Posted by on Thursday, October 16, 2014 in News.

OUCRL Leads a Student Delegation to the Fourth Annual President’s Interfaith and Community Service Campus Challenge National Gathering

September 22-23, The George Washington University

https://www.facebook.com/events/821462544548055/

Rev. Mark Forrester, along with a delegation of three Vanderbilt students, took part in a called gathering of interfaith campus leaders by President Obama. Below are two of our delegates offering reflections of this inspiring event!

Attending the President’s Interfaith and Community Service Campus Challenge was a great experience as Vanderbilt’s Interfaith Council president.  I focused my attention at the convention mostly on how to improve the programming that we already have in place to foster interfaith dialogue on campus.  The large group plenaries at the beginning of each day offered insight into the importance of engaging in interfaith dialogue, particularly through community service.  Data presented on the statistics of universities who do so, highly suggested that campuses are much better off when they engage in this type of activity.  This left me feeling motivated to boost interfaith interactions on Vanderbilt’s campus.

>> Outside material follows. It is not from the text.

the RPA on formation and cohesion (on PBEsol's orbitals) gives orthorhombic Sr$_{2}$Si an atomisation energy per atom within the random phase approximation (RPA) of 2.87 eV atom⁻¹ and a compound formation energy from RPA total energies of -0.42 eV atom⁻¹. Experimentally, it has a formation enthalpy of -119.1 kJ/mol (powder, 298 K, Knudsen effusion mass spectrometry and weight loss). the RPA on formation and cohesion (on PBEsol's orbitals) predicts that cubic Rh$_{3}$TlB (Pm$\bar{3}$m, cubic) has an atomisation energy per atom within the random phase approximation (RPA) of 4.96 eV atom⁻¹ and a compound formation energy from RPA total energies of -0.18 eV atom⁻¹. the RPA on formation and cohesion (on PBEsol's orbitals) predicts that tetragonal ZrIn (P4/mmm, tetragonal) has an atomisation energy per atom within the random phase approximation (RPA) of 4.59 eV atom⁻¹. the RPA on formation and cohesion (on PBEsol's orbitals) gives hexagonal NaCdIn (P$\bar{6}$m2, hexagonal) an atomisation energy per atom within the random phase approximation (RPA) of 1.57 eV atom⁻¹. the RPA on formation and cohesion (on PBEsol's orbitals) gives KBrO3 (R3m) an atomisation energy per atom within the random phase approximation (RPA) of 2.49 eV atom⁻¹ and a compound formation energy from RPA total energies of -0.68 eV atom⁻¹. Experiment gives KBrO3 (R3m) a formation enthalpy of -360.2 kJ/mol (298 K). the RPA on formation and cohesion (on PBEsol's orbitals) predicts that Pd5In4 (P-3m1) has an atomisation energy per atom within the random phase approximation (RPA) of 3.56 eV atom⁻¹. the RPA on formation and cohesion (on PBEsol's orbitals) predicts that cubic Zr$_{3}$In (Pm$\bar{3}$m, cubic) has an atomisation energy per atom within the random phase approximation (RPA) of 5.38 eV atom⁻¹. the RPA on formation and cohesion (on PBEsol's orbitals) predicts that monoclinic SrY$_{2}$TiO$_{6}$ (P2$_{1}$, monoclinic) has an atomisation energy per atom within the random phase approximation (RPA) of 6.37 eV atom⁻¹. the RPA on formation and cohesion (on PBE's orbitals) gives ScZrN2 (I41/amd) an atomisation energy per atom within the random phase approximation (RPA) of 6.76 eV atom⁻¹ and a compound formation energy from RPA total energies of -1.97 eV atom⁻¹. the RPA on formation and cohesion (on PBEsol's orbitals) predicts that Li9Sn2Si (Pm) has an atomisation energy per atom within the random phase approximation (RPA) of 2.34 eV atom⁻¹. the RPA on formation and cohesion (on PBEsol's orbitals) gives hexagonal ordered Zr$_{0.5}$Ti$_{0.5}$As (P6$_{3}$mc, hexagonal) an atomisation energy per atom within the random phase approximation (RPA) of 5.12 eV atom⁻¹. the RPA on formation and cohesion (on PBEsol's orbitals) gives MgB2C2 (Pnnm) an atomisation energy per atom within the random phase approximation (RPA) of 5.49 eV atom⁻¹ and a compound formation energy from RPA total energies of -0.24 eV atom⁻¹. the RPA on formation and cohesion (on PBEsol's orbitals) predicts that quartz-type BPO$_{4}$ has an atomisation energy per atom within the random phase approximation (RPA) of 5.47 eV atom⁻¹ and a compound formation energy from RPA total energies of -2.39 eV atom⁻¹. the RPA on formation and cohesion (on PBEsol's orbitals) gives orthorhombic Pd$_{3}$Sb (Pmmn, orthorhombic) an atomisation energy per atom within the random phase approximation (RPA) of 3.76 eV atom⁻¹ and a compound formation energy from RPA total energies of -0.43 eV atom⁻¹. the RPA on formation and cohesion (on PBEsol's orbitals) predicts that zinc-blende GaSb (F$\bar{4}$3m, cubic) has an atomisation energy per atom within the random phase approximation (RPA) of 2.90 eV atom⁻¹ and a compound formation energy from RPA total energies of -0.22 eV atom⁻¹. When it is measured, the cohesive energy is 138.4 kcal/mol (sphalerite, heat of atomization from formation and evaporation heats) and the formation enthalpy is -41.9 kJ/mol. the RPA on formation and cohesion (on PBEsol's orbitals) gives Ba2AsF (Pmmn) an atomisation energy per atom within the random phase approximation (RPA) of 4.01 eV atom⁻¹. the RPA on formation and cohesion (on PBEsol's orbitals) gives tetragonal Sc$_{2}$Pd$_{2}$In (P4/mbm, tetragonal) an atomisation energy per atom within the random phase approximation (RPA) of 4.20 eV atom⁻¹. the RPA on formation and cohesion (on PBEsol's orbitals) gives Li7GaSi2 (R-3m) an atomisation energy per atom within the random phase approximation (RPA) of 2.45 eV atom⁻¹ and a compound formation energy from RPA total energies of -0.29 eV atom⁻¹. the RPA on formation and cohesion (on PBEsol's orbitals) gives MnP-type MoAs (Pnma, orthorhombic) an atomisation energy per atom within the random phase approximation (RPA) of 4.92 eV atom⁻¹. the RPA on formation and cohesion (on PBEsol's orbitals) gives L12 Pd$_{3}$Sn an atomisation energy per atom within the random phase approximation (RPA) of 3.99 eV atom⁻¹. the RPA on formation and cohesion (on PBEsol's orbitals) gives ZrPdSn (F-43m) an atomisation energy per atom within the random phase approximation (RPA) of 5.10 eV atom⁻¹. the RPA on formation and cohesion (on PBEsol's orbitals) predicts that cubic Ca$_{3}$In (Fm$\bar{3}$m, cubic) has an atomisation energy per atom within the random phase approximation (RPA) of 1.91 eV atom⁻¹. the RPA on formation and cohesion (on PBEsol's orbitals) gives monoclinic CsSnAs (C2/m, monoclinic) an atomisation energy per atom within the random phase approximation (RPA) of 2.66 eV atom⁻¹. the RPA on formation and cohesion (on PBEsol's orbitals) gives Sc2InGa (Fm-3m) an atomisation energy per atom within the random phase approximation (RPA) of 3.56 eV atom⁻¹. the RPA on formation and cohesion (on PBEsol's orbitals) predicts that ZrIn3 (I4/mmm) has an atomisation energy per atom within the random phase approximation (RPA) of 3.58 eV atom⁻¹. the RPA on formation and cohesion (on PBEsol's orbitals) gives monoclinic RbLiMoO$_{4}$ (Cc, monoclinic) an atomisation energy per atom within the random phase approximation (RPA) of 4.80 eV atom⁻¹ and a compound formation energy from RPA total energies of -2.19 eV atom⁻¹. the RPA on formation and cohesion (on PBEsol's orbitals) predicts that half-Heusler LiCdP (F$\bar{4}$3m, cubic) has an atomisation energy per atom within the random phase approximation (RPA) of 2.45 eV atom⁻¹ and a compound formation energy from RPA total energies of -0.53 eV atom⁻¹.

There are a couple tangible ways in which I look forward to advancing interfaith activity on campus.  First off, as the council’s president, I have the ability to choose specific conversations topics as well as conversations styles that are used in our bi-monthly meetings.  Because of this convention, I now feel more encouraged to change up our meetings a bit in order to create a variety of interactions among the people who attend these meetings.  I also aim to foster more dialogue between religious organizations on campus.  I will do this by encouraging more collaborative events and establishing regular meetings with representatives from these organizations.  This gathering in DC has left me excited about the prospect of further promoting interfaith dialogue on Vanderbilt’s campus!

Aleezah Merali

President of Vanderbilt Interfaith Council

The time I spent with the Vanderbilt contingent to DC stirred up my interest in interreligious discourse. As a pastor-in-training considering a vocation in both congregational ministry and college chaplaincy, I was inspired to move beyond what often feels like oversimplified claims that pluralistic dialogue is held captive by fundamentalist monologue. As a person of faith who wants to build bridges between all expressions of faith, I find interreligious discourse a fascinating route between even pluralists and fundamentalists. From my Christian perspective, if both higher education and “the church” want to have any relevance in resisting the devastating impacts of globalized consumerism in the 21st century, bringing people’s thought worlds and faith expressions into “learning communities that matter” might just be their single greatest task.